Did they apologize to you afterwards? If not then that's what's fucked up about this whole situation in society. You can't treat a person that you just suspected was a harasser like wind after you do it, and excuse it with "men are shitty, so I'm forgiven for my own shitty behaviour towards the good ones".
I had a pretty pivotal experience around this realization when I was in my late teens. A buddy of mine and I were driving around town running errands, and we ended up driving past this same woman a couple of times like miles apart. At one point, I rolled down my window and asked if she needed a ride. The look on her face broke part of me. She was terrified of me. I'd never been looked at like that before.

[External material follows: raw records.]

Si 2.867 2.721 4.597
Ge 0.214 5.325 4.641
Si 2.906 8.12 4.632
Si 8.388 2.662 4.717
Si 8.415 8.094 4.668
Ge 0.199 10.623 4.673
Ge 5.593 5.334 4.77
Ge 5.541 10.875 4.755
Ge 1.548 1.284 6.026
Ge 6.98 1.357 6.135
Si 4.2 3.968 6.116
Si 9.722 4.006 6.099
Ge 1.565 6.753 6.073
Ge 7.016 6.769 6.108
Si 9.69 9.398 6.146
Si 4.181 9.464 6.105
Si 0.159 2.628 7.465
Si 5.592 2.696 7.518
Si 2.891 5.365 7.492
Si 8.369 5.362 7.48
Si 0.179 8.085 7.502
Si 5.58 8.13 7.47
Si 2.88 10.838 7.489
Si 8.335 10.808 7.489
Si 4.221 1.328 8.842
Si 1.534 3.982 8.835
Si 6.948 9.47 8.848
Si 9.667 1.309 8.862
Si 6.99 4.034 8.862
Si 9.696 6.734 8.85
Si 4.231 6.765 8.856
Si 1.525 9.464 8.851
Si 2.91 2.686 10.238
Ge 11.039 5.333 10.233
Si 2.888 8.144 10.24
Si 8.325 8.105 10.185
Ge 5.556 10.848 10.236
Si 8.33 2.687 10.254
Ge 5.604 5.389 10.252
Ge 11.025 10.807 10.253
Ge 1.537 6.741 11.641
Si 9.618 9.43 11.611
Ge 1.553 1.324 11.65
Ge 6.912 1.366 11.673
Si 4.24 4.027 11.66
Si 9.676 4.014 11.675
Ge 6.994 6.789 11.67
Si 4.19 9.515 11.658
Si 11.058 2.675 13.025
Si 2.936 5.393 13.046
Si 10.957 8.065 12.98
Si 5.574 8.192 12.985
Si 8.245 10.777 12.964
Si 5.552 2.742 13.134
Si 8.351 5.389 13.071
Si 2.877 10.86 13.111
Si 9.617 1.252 14.232
Si 1.43 9.398 14.303
Si 1.569 4.026 14.386
Si 4.277 6.852 14.367
Si 6.89 9.493 14.417
Si 4.193 1.387 14.542
Si 6.982 4.104 14.484
Si 9.652 6.773 14.475
Si 10.899 10.719 15.577
Si 8.376 2.619 15.679
Si 2.811 8.128 15.701
Ge 11.105 5.394 15.788
Ge 5.777 5.71 15.846
Si 8.267 8.179 15.803
Si 3.031 2.947 15.931
Ge 5.591 10.893 15.896
O 1.056 0.851 16.323
Si 10.069 3.613 16.946
Si 4.21 4.575 17.082
Si 1.81 6.549 17.129
Si 3.963 9.593 17.088
Si 9.411 9.727 17.079
Si 7.303 1.148 17.154
Si 0.795 2.006 17.429
O 2.311 2.606 17.43
Ge 6.928 7.164 17.526
O 8.372 10.883 17.647
O 3.026 5.578 17.653
H 3.027 10.526 17.775
H 9.627 3.994 18.301
O 5.016 3.956 18.359
O 9.992 8.945 18.404
O 6.816 2.004 18.463
O 1.086 7.174 18.453
Si 5.328 8.569 18.638
O 11.166 1.269 18.774
Si 6.317 3.394 19.13
O 7.541 4.468 19.193
O 9.571 6.418 19.249
Si 10.621 7.665 19.183
Si 7.988 6.025 19.432
O 5.913 9.87 19.483
O 4.737 7.55 19.796
Si 10.894 1.287 20.36
O 5.829 3.113 20.631
O 9.308 1.23 20.742
O 11.022 8.176 20.666
O 0.653 2.639 20.928
O 0.686 10.819 20.943
O 4.626 0.815 21.05
O 7.711 6.325 21.023
Si 5.622 10.435 20.981
O 3.232 3.005 21.274
Si 4.534 7.697 21.404
Si 4.69 2.372 21.501
O 1.549 5.008 21.64
Si 10.926 9.491 21.608
O 7.025 10.92 21.597
Si 1.757 3.393 21.826
O 3.007 7.3 21.755
O 4.911 9.227 21.807
Si 8.576 0.314 21.878
O 9.355 9.781 21.902
O 5.483 6.704 22.243
Si 6.98 6.146 22.469
Si 2.265 6.118 22.577
O 5.168 2.563 23.036
O 6.92 4.596 22.952
O 0.82 9.236 22.988
O 8.699 1.059 23.299
O 1.489 2.882 23.336
O 3.369 5.267 23.4
O 1.241 6.75 23.648
O 7.671 7.008 23.655
Si 6.122 3.546 23.908
H 1.85 3.342 24.099
Si 0.625 8.152 24.169
O 9.952 7.946 24.431
O 7.138 2.615 24.747
Si 8.096 1.307 24.777
Si 3.842 5.244 24.939
O 5.214 4.389 24.955
Si 8.581 7.319 24.965
O 7.243 10.868 25.204
O 4.064 6.753 25.448
O 1.327 8.674 25.504
O 9.358 1.626 25.74
O 2.632 4.537 25.747
O 8.885 5.934 25.757
O 7.92 8.425 25.961
O 5.416 8.915 26.013
H 2.773 10.669 26.075
Si 6.862 9.638 26.208
O 0.66 3.068 26.603
Si 4.489 7.74 26.664
Si 2.088 9.512 26.661
Si 10.096 2.414 26.956
Si 1.951 3.926 27.087
O 9.182 3.713 27.299
Si 8.952 5.322 27.265
O 3.185 8.476 27.292
O 3.014 2.865 27.675
O 5.357 4.074 27.738
O 6.83 10.312 27.678
O 5.218 6.797 27.764
O 1.021 10.04 27.755
O 7.518 5.59 27.916
O 10.304 1.275 28.098
O 1.642 5.155 28.121
O 10.103 6.134 28.085
O 5.067 1.399 28.293
Si 5.981 5.469 28.322
Si 4.447 2.897 28.418
Si 10.915 10.812 28.781
Si 5.984 11.047 28.853
Si 11.308 5.681 29.099
O 9.783 9.767 29.307
H 7.556 7.332 29.599
O 5.085 9.895 29.572
O 7.067 0.837 29.826
H 2.47 2.046 29.835
O 10.789 4.307 29.771
O 4.21 3.383 29.943
O 5.892 5.38 29.932
O 0.794 0.3 30.146
O 0.775 6.806 30.224

A periodic cell (Ge20H6O69Si112, charge -1, net moment 1 μB), relaxed in r2SCAN:
207
Lattice="10.8886 0 0 0 10.8886 0 0.5327 0.1803 30.2467" pbc="T T T"
O 8.31 2.615 0.217
O 2.311 8.404 0.346
Si 9.377 9.023 0.599
Si 3.687 9.32 0.623
Si 1.295 1.307 0.732
Si 4.469 4.099 0.69
Si 7.511 7.384 0.696
Si 7.257 1.468 0.784
Si 9.388 3.722 0.827
Si 0.72 8.026 0.959
Si 5.524 8.168 1.805
Si 8.338 5.51 1.935
Si 2.814 0.069 2.028
Si 2.898 5.269 1.993
Si 8.405 10.719 2.031
Si 5.752 2.725 2.1
Si 10.895 2.57 2.18
Si 9.908 6.845 3.071
Si 1.466 9.338 3.111
Si 4.261 6.735 3.238
Si 4.252 1.382 3.332
Si 6.872 9.464 3.297
Si 1.499 3.971 3.354
Si 7.06 4.13 3.393
Si 9.62 1.191 3.501
Si 8.388 8.078 4.529
Si 2.893 8.137 4.576
Si 2.895 2.68 4.732
Ge 0.121 5.415 4.658
Ge 5.577 5.396 4.733
Ge 0.163 10.645 4.696
Ge 5.567 10.841 4.725
Si 8.35 2.7 4.764
Ge 1.521 1.254 6.078
Ge 6.95 1.357 6.136
Si 4.208 4.037 6.135
Si 9.71 4.027 6.124
Ge 1.557 6.783 6.052
Ge 7.026 6.803 6.069
Si 4.19 9.444 6.075
Si 9.611 9.393 6.089
Si 0.158 2.651 7.48
Si 5.566 2.704 7.514
Si 2.879 5.412 7.496
Si 8.338 5.377 7.474
Si 0.13 8.099 7.458
Si 5.591 8.14 7.457
Si 2.878 10.8 7.487
Si 8.324 10.822 7.477
Si 4.198 1.329 8.83
Si 1.534 4.008 8.835
Si 9.679 6.745 8.834
Si 1.492 9.453 8.834
Si 6.941 9.487 8.841
Si 9.658 1.32 8.855
Si 6.972 4.039 8.855
Si 4.233 6.791 8.853
Si 2.9 2.695 10.23
Si 8.32 2.697 10.245
Ge 5.591 5.397 10.244
Ge 11.025 5.35 10.223
Si 8.318 8.119 10.175
Si 2.87 8.154 10.229
Ge 11.017 10.816 10.243
Ge 5.546 10.862 10.225
Ge 1.543 1.333 11.64
Ge 1.529 6.749 11.633
Si 9.613 9.438 11.603
Si 4.176 9.53 11.643
Ge 6.905 1.376 11.665
Si 4.233 4.032 11.653
Si 9.668 4.025 11.663
Ge 6.988 6.798 11.656
Si 11.051 2.685 13.013
Si 2.929 5.398 13.036
Si 10.953 8.075 12.972
Si 5.565 8.203 12.965
Si 8.24 10.787 12.954
Si 5.547 2.75 13.127
Si 8.345 5.4 13.059
Si 2.871 10.872 13.101
Si 9.615 1.261 14.221
Si 4.274 6.86 14.349
Si 1.427 9.409 14.293
Si 1.563 4.031 14.375
Si 6.883 9.501 14.402
Si 4.189 1.394 14.534
Si 6.98 4.112 14.471
Si 9.649 6.781 14.464
Si 10.897 10.728 15.567
Si 8.375 2.627 15.666
Si 2.813 8.137 15.685
Ge 11.101 5.399 15.777
Ge 5.775 5.719 15.828
Si 8.263 8.188 15.786
Si 3.027 2.954 15.921
Ge 5.587 10.899 15.886
O 1.053 0.855 16.323
Si 10.067 3.618 16.937
Si 7.303 1.155 17.138
Si 4.21 4.582 17.065
Si 1.813 6.555 17.106
Si 3.963 9.596 17.081
Si 9.408 9.734 17.064
Si 0.794 2.013 17.426
O 2.309 2.615 17.421
Ge 6.929 7.17 17.507
O 3.027 5.585 17.636
O 8.371 10.891 17.634
H 3.026 10.528 17.769
O 5.02 3.966 18.341
H 9.621 3.997 18.291
O 6.819 2.013 18.446
O 1.093 7.187 18.428
O 9.99 8.951 18.388
Si 5.335 8.571 18.625
O 11.171 1.283 18.776
Si 6.32 3.404 19.111
O 7.542 4.479 19.18
O 9.58 6.417 19.214
Si 10.625 7.668 19.157
Si 7.996 6.036 19.409
O 5.925 9.871 19.469
O 4.753 7.55 19.786
Si 10.902 1.285 20.363
O 5.834 3.118 20.611
O 11.03 8.166 20.643
O 9.316 1.23 20.748
O 0.665 2.63 20.944
O 0.687 10.809 20.933
O 4.635 0.816 21.031
O 7.735 6.35 21.001
Si 5.631 10.436 20.966
O 3.247 3 21.273
Si 4.553 7.698 21.394
Si 4.706 2.37 21.486
O 1.577 4.999 21.647
Si 10.925 9.475 21.587
O 7.029 10.925 21.589
O 3.028 7.296 21.746
Si 1.775 3.385 21.834
O 4.919 9.231 21.794
Si 8.584 0.297 21.87
O 9.349 9.758 21.867
O 5.513 6.716 22.235
Si 7.01 6.154 22.449
Si 2.297 6.113 22.576
O 6.957 4.596 22.901
O 5.201 2.561 23.016
O 0.805 9.216 22.972
O 8.722 1.006 23.306
O 1.517 2.879 23.346
O 3.415 5.284 23.399
O 1.268 6.739 23.644
O 7.703 6.996 23.649
Si 6.168 3.549 23.868
H 1.895 3.334 24.104
Si 0.644 8.137 24.161
O 9.984 7.901 24.465
O 7.188 2.628 24.706
Si 8.129 1.313 24.775
O 5.281 4.398 24.923
Si 3.905 5.24 24.934
Si 8.588 7.312 24.976
O 7.264 10.907 25.266
O 4.127 6.734 25.483
O 1.376 8.681 25.468
O 9.397 1.66 25.716
O 2.713 4.495 25.729
O 8.826 5.945 25.816
O 7.938 8.442 25.946
O 5.434 8.942 25.986
H 2.841 10.669 26.014
Si 6.884 9.646 26.225
O 0.701 3.086 26.54
Si 2.135 9.533 26.615
Si 4.529 7.768 26.666
Si 10.136 2.454 26.921
Si 1.993 3.915 27.058
O 9.229 3.739 27.307
Si 8.952 5.339 27.321
O 3.211 8.491 27.27
O 3.024 2.854 27.712
O 5.288 4.196 27.693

I was so nieve at that point in my life. It never even occurred to me how horrifying 2 guys you don't know rolling up and trying to get you in their car might be. Neither of had any bad intentions...it was hot as hell out, and we figured she'd been walking for miles at that point. But none of that matters...we were like clumsy giants destroying a village we wanted to visit because we never considered the fact that we were just too big.

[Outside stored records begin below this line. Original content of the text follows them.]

O 4.58 6.214 15.085
O 3.057 8.445 15.064
O 5.754 8.623 15.074
O 0.079 8.767 15.117
O 7.525 0.713 15.164
O 7.517 5.881 15.164
Li 2.978 0.013 15.694
Li 2.97 5.18 15.694
Li 7.466 2.596 15.781
Li 7.458 7.764 15.781
Sb 8.946 5.163 16.398
Sb 8.938 10.331 16.398
Sb 4.477 2.613 16.482
Sb 4.469 7.78 16.482
Sb 1.482 2.633 7.326
Sb 5.94 5.129 7.349
Sb 1.535 7.819 7.378
Li 5.966 10.318 8.164
O 0.091 1.658 8.311
O 5.809 1.843 8.306
O 2.985 1.908 8.298
O 1.348 4.329 8.318
O 7.545 4.432 8.312
O 0.066 6.801 8.307
O 5.848 6.806 8.34
O 4.493 9.236 8.282
O 7.667 9.565 8.318
O 4.536 4.258 8.365
O 2.968 6.94 8.355
O 1.456 9.478 8.395
Li 3.145 0.028 8.83
Li 2.99 5.159 8.971
Ni 7.421 2.569 9.098
Ni 7.445 7.8 9.089
Sb 4.467 2.566 9.478
Sb 0.031 5.192 9.511
Sb 4.414 7.799 9.482
Sb 0.012 10.328 9.496
O 4.183 0.927 10.516
O 7.651 1.117 10.511
O 8.773 3.506 10.546
O 3.11 3.595 10.546
O 6.082 8.315 10.506
O 1.482 0.684 10.631
O 6.067 3.294 10.564
O 1.521 5.868 10.598
O 4.265 6.094 10.573
O 7.608 6.174 10.554
O 8.765 8.606 10.57
O 3.082 8.7 10.647
Li 5.944 5.2 11.028
Li 1.507 2.574 11.107
Li 1.49 7.769 11.169
O 7.537 4.145 17.291
O 1.558 4.387 17.331
O 4.315 4.389 17.281
O 6.049 7.051 17.34
O 7.54 9.279 17.272
O 4.238 9.506 17.284
O 3.045 1.635 17.38
O 8.814 1.721 17.372
O 6.017 1.969 17.41
O 3.061 6.763 17.362
O 1.513 9.515 17.36
O 8.864 6.86 17.486
Li 6.045 5.182 17.821
Ni 1.383 7.756 18.473
Ni 1.434 2.579 18.562
Sb 2.984 5.157 18.622
Sb 7.436 2.539 18.711
Sb 7.348 7.881 18.701
Sb 2.992 10.315 18.651
O 1.499 0.95 19.426
O 8.941 3.403 19.536
O 1.645 6.204 19.509
O 2.656 8.587 19.476
O 2.841 3.516 19.558
O 7.315 6.013 19.55
O 8.921 8.466 19.599
O 5.986 3.564 19.704
O 4.473 5.925 19.695
O 7.379 1.016 19.79
Li 0.092 5.241 19.777
O 5.987 8.476 19.843
O 4.262 0.644 19.861
Li 8.927 0.01 20.024
Li 4.334 2.457 19.981
Li 4.274 7.824 20.014
Li 5.909 10.302 19.961
Sb 5.986 5.23 20.736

I still feel bad when I think about it and that was 20 years ago.
I went on a date with a woman many years ago and we had dinner. It's was clear we weren't vibing but we had a polite dinner and chatted and on the way out insisted I could drive her home instead of her taking an Uber like she did to get there. I offered a couple times and she agreed. I dropped her off and watched from the car to make sure she made it inside. I had good intentions and didn't intended to do anything more than drop her off. But man looking back, I wish I would have just waited with her for the Uber to show up. I bet that was uncomfortable for her.
It's worth to know that nobody is ever infallible. I've always thought that same thing, "I'm a good guy.". But I've learned that it's better to think, "i may think I'm a good guy, but I need to be careful about how I come off," because I have said some fucked up things without realizing it.
Like, I have genuinely made some people uncomfortable without me realizing it, and I've been trying hard to be more aware of not only the situation I'm putting someone in, but the vibes I'm giving off.